After that, I don't remember reading fiction again, that is, merely for my own pleasure and not as an assignment, until I read a series of Christian novels by Bodie Thoene sometime after higher education.  They were entertaining and certainly passable writing, but looking back at them, I realize that they were not great literature.  I read them because I found them in a Christian bookstore, the same place I found much of the music I listened to at the time.  The message music and message books I trafficked in at the time seemed like sanitized versions of other popular novels.  Thoene's historical fiction reminded me of James Michener's heavily-researched historical fiction, for example.  I didn't really know good literature from bad literature.  But the books in the Christian bookstore seemed safe.  There were no sex scenes and not a trace of profanity.  Furthermore, they had neat resolutions --- perhaps a conversion, a reconciliation, or a new understanding of and reliance on God.  They were not bad, but they were not good enough, not nearly good enough.  So, with few exceptions, I stopped reading Christian lit and took up with better literature by pagans and Catholics and theologically suspect Christians, people like Flannery O'Connor, Walker Percy, Frederick Buechner, and J.R.R. Tolkien (who I read, enjoyed, and really didn't understand back in high school).  I can't settle for merely passable writing any longer when there are greats to be read, masters of storytelling, authors who capture the human story in their fiction.
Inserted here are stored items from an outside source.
bare W(110), reaction Hf(OtBu)4 → C16H35HfO4* + H* (by C-H scission; Hf(OtBu)4 = tetrakis(tert-butoxo)hafnium), 1.48 nm² cell | r²SCAN+rVV10 (remark: this method missed its lab check on barriers) | activation barrier from the adsorbed state 0.48 eV | transition-state energy referenced to the reactants at infinite separation -2.91 eV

Computed values

compound  symmetry  case  functional  remark  result  measured
Ba2 Nb1 O6 Zr1  P4/mmm  -  r²SCAN  -  density of states within about 0.2 eV of the Fermi level 0.270 states/eV per atom  -
layered LiCoO2  R-3m  -  GGA-PBE  -  volume 8.2 Å³/atom  volume = 8.04 Å³/atom (298 K, diffraction)
S1 Se1 Sn1  -  nanosheet  PET-MAD-S 1.6+D3(BJ) (machine-learned potential)  -  energy of formation -0.43 eV/atom  -
PbMgS2  R-3m  -  AM05  -  volume 21.6 Å³/atom  -
rock-salt SnP  Fm-3m  -  DFT-LDA  without LO-TO splitting  top optical phonon 138 cm-1  -
ordered VSSe0.5Te0.5  P3m1  -  vdW-DF-cx  doubtful: it includes the strain energy of another functional's geometry  energy of formation -0.79 eV/atom  -
Sn1 Te4 Zr1  -  nanosheet  GGA-PBE  -  work function 5.15 eV  -
In1 O3 Y1  R32  -  r²SCAN  -  mean electron mass 0.35 m_e  -
Ge3 O8 Pb1  Cmmm  in the unit cell of PbSn3O8  MACE-MPA-0 (machine-learned potential)  -  lowest optical phonon at the zone centre (negative if imaginary) -142.0 cm⁻¹  -
C2 Cr1 Ti1  R-3m  -  GGA-PBEsol  -  density of states within about 0.2 eV of the Fermi level 0.479 states/eV per atom; mean Fermi velocity 2.873 10⁵ m/s  -
Nb1 Te4 W1  P-6m2  -  rev-vdW-DF2  -  density of states within about 0.2 eV of the Fermi level 0.589 states/eV per atom  -
InAlO3  R3c  +1% uniaxial strain along [1-100]  GGA-PBEsol  -  lattice constant a 5.187 Å; lattice constant c 13.34 Å; density 6.124 g/cm³; mean distance to the nearest neighbour 1.939 Å; shortest distance from Al to its first shell of neighbours 1.893 Å; longest distance from Al to its first shell of neighbours 2.006 Å  -
hexagonal GeO2  -  -  rigid-ion Morse (force field)  -  lowest optical phonon at the zone centre (negative if imaginary) 102.7 cm⁻¹  -
Ga2 La1 O6 Y1  P4/mmm  -  PW91  doubtful: it includes the strain energy of another functional's geometry  energy of formation -2.51 eV/atom  -
N2 Si1 Zn1  R3m  P = 9 GPa  PBE+D3(BJ)  doubtful  static permittivity 10.0  -
Ni2AuBi  Fm-3m  -  GGA-PBEsol  -  density 14.05 g/cm³; mean distance to the nearest neighbour 2.718 Å; lattice constant a 6.278 Å; mean distance from the Bi site to its 8 nearest neighbours 2.718 Å  -
TiMo3N2  Imm2  -  GGA-PBEsol  -  volume 11.7 Å³/atom  -
Ni1 O3 Sn1  R3c  -  mBJ  -  mean electron mass 0.36 m_e  -
H1 Rb1  Fm-3m  in the unit cell of CsH  GGA-PBEsol  without LO-TO splitting  top optical phonon 298 cm-1  -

I am reminded of this because of the excellent article by Donald T. Williams in the most recent Touchstone Magazine entitled Writers Cramped.  His question is where are the evangelical Christian writers who are of the caliber of T.S. Eliot, Graham Greene, C.S. Lewis, or Flannery O'Connor, just to name a few.  O'Connor provides the substance of his analysis of their absence, in her observation that "[t]he sorry religious novel comes about when the writer supposes that because of his belief, he is somehow dispensed from the obligation to penetrate human reality" and her conclusion that "[y]our beliefs will be the light by which you see, but they will not be what you see and they will not be a substitute for seeing."  As Williams notes, when this distinction is not understood, "Christian fiction becomes mere religious propaganda."  O'Connor was nourished by a worldview which was orthodox and true and which informed all she wrote, by a church that recognized and appreciated her vocation as an artist, and by the sense of mystery that the sacramental focus of Catholicism provided and which carried forward into the mysteries that writers explore.

Williams concludes with a challenge for evangelicals to recover biblical emphases that nurture the arts and artists:

Our failure to encourage our people to apply doctrine to the realities of life; our failure to include in our theology the whole counsel of the God who called Bezalel and Oholiab and gifted them as artists; and our pragmatism, an uncritical reflection of American culture rather than a biblical mandate, with our mystery-impoverished worship tradition are all simple failure to be what we claim to be, faithful to Scripture.  They could be changed without threatening any of the doctrinal emphases that we think we have been right about.

Next time I visit my mother I may take along a copy of Dandelion Wine, sink my middle-aged body in that seemingly shrunken chair, and remember what it was like to be twelve, so I can better remember what it's like to be 49, to be human, to have a sense of wonder at life.  I'm done with passable writing; I want the best, I want the ones who can truly see.